*Required tasks:*
(1) According to the article on the Maasai in Loliondo, on what date was Simon Saitoti arrested?
(2) Check these statements against the article on the Maasai in Loliondo, replying yes or no to each and quoting the words that decide it: (a) the six seasonal bomas were burned in the Oldoinyorok area of Arash; (b) the land being demarcated measures 2,500 km2; (c) a primary school teacher was among those arrested in Olosirwa.

Beacon placed adjacent to bomas, disproving government claims the demarcated land is not near occupied villages.
In the past two weeks, the Tanzanian government has escalated its campaign against the Maasai living within the Loliondo division of Ngorongoro district. Arbitrary arrests have continued — on June 29, 2022 ten people from Ndinyika, Malambo and seven more in Serng’etuny, Piyaya were arrested. 30 people were arrested in Njoroi and 11 arrested in Oloika sub-village under the pretense of being “illegal Kenyan immigrants” on July 2, 2022. Later that day, six seasonal bomas were burned to the ground in the Oldoinyorok area of Arash. On July 6, six more people — including a primary school teacher — were arrested in Olosirwa.
In addition to these widespread arrests, Tanzanian security forces have seized cattle en masse from the Maasai. Approximately 477 cows and 650 sheep were seized in Ololosokwan on July 2, 2022 and just two days later, more cattle and sheep from over five bomas in Ildupa sub-village of Ormanie were taken. To reclaim their animals, Maasai are reportedly being extorted for 100,000 TShs per cow [~US$42] and 25,000 TShs [~$US11] per sheep, a price too high for most to pay.
“The recent arrests and cattle seizures demonstrate that despite widespread international condemnation, the government of President Samia Suluhu Hassan is moving forward with the disastrous and illegal plan of removing Maasai from their ancestral land,” said Anuradha Mittal, Executive Director of the Oakland Institute.
This repression follows the violence that erupted on June 8, 2022 after the Tanzanian government initiated the demarcation of 1,500 km2 of land it intends to turn into a game reserve for trophy hunting by the United Arab Emirates (UAE)-based Otterlo Business Company (OBC). In response, communities gathered to protest the demarcation. Security forces violently retaliated, severely wounding 18 men and 13 women. One elderly man was reportedly killed after being struck by a security forces vehicle. Thousands reportedly fled to Kenya for their safety and one injured elderly Maasai man who was injured remains missing.
An arrow allegedly killed one police officer during the demarcation violence and over 20 people — including ten ward councilors — have been arraigned before the Resident Magistrate’s Court of Arusha and charged with the murder of the policeman. Simon Saitoti — councilor for the Ngorongoro ward – was the latest to be arrested on July 1, 2022 after visiting those already detained.

*Source data:*
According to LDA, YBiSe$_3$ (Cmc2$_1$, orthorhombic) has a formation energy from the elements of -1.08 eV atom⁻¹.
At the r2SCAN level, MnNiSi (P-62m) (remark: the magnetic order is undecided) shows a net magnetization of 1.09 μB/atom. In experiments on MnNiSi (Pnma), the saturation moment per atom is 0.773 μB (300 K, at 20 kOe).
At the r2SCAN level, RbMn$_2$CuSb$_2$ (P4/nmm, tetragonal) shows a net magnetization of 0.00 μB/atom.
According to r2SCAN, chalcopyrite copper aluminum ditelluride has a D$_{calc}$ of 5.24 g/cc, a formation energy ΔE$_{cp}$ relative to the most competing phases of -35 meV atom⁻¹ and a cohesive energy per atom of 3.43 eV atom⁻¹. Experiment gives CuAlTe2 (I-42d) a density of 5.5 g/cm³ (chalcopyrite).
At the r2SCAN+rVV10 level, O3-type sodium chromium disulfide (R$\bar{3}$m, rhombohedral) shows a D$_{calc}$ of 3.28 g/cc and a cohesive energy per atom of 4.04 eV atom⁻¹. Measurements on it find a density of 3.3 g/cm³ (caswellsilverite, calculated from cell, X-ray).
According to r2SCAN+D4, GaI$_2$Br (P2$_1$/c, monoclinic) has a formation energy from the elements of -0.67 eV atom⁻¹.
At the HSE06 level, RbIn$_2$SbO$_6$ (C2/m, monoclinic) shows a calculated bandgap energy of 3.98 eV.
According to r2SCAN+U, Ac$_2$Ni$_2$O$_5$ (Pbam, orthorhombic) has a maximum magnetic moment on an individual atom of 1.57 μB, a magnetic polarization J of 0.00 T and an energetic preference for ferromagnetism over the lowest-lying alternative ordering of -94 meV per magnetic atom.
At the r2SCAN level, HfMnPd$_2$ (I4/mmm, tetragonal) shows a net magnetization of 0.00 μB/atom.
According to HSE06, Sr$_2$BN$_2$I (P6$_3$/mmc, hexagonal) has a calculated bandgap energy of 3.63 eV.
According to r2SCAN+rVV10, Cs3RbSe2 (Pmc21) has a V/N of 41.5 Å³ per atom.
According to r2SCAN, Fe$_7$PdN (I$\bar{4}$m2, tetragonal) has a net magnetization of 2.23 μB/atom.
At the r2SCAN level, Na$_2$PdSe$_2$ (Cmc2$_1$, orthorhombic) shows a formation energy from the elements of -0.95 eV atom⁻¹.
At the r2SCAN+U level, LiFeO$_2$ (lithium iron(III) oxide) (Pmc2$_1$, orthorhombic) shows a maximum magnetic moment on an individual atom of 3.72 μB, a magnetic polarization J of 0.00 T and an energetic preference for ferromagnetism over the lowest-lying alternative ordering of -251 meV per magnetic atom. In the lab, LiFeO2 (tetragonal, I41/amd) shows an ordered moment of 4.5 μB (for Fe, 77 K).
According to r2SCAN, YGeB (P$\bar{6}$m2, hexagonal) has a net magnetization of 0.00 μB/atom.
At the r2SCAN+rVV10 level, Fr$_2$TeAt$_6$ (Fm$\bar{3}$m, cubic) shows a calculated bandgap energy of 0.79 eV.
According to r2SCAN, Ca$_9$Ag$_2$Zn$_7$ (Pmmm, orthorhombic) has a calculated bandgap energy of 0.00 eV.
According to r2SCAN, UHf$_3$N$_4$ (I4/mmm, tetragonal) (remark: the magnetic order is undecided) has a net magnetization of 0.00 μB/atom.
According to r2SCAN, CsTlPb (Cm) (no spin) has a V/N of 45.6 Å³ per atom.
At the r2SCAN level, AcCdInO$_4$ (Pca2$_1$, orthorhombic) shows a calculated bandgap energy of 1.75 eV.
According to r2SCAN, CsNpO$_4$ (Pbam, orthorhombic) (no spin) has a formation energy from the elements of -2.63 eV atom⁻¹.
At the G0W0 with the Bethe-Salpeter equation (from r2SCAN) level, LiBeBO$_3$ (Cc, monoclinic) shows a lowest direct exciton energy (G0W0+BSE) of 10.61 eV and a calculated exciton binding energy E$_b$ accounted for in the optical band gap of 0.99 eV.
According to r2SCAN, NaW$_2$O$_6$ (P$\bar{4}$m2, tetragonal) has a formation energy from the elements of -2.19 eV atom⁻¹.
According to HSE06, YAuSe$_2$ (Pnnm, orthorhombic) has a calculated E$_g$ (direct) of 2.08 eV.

*Answers to the exercise:*
(1) He was arrested on July 1, 2022.

(2)
(a) Yes: "six seasonal bomas were burned to the ground in the Oldoinyorok area of Arash".
(b) No: "the demarcation of 1,500 km2 of land".
(c) Yes: "six more people — including a primary school teacher — were arrested in Olosirwa".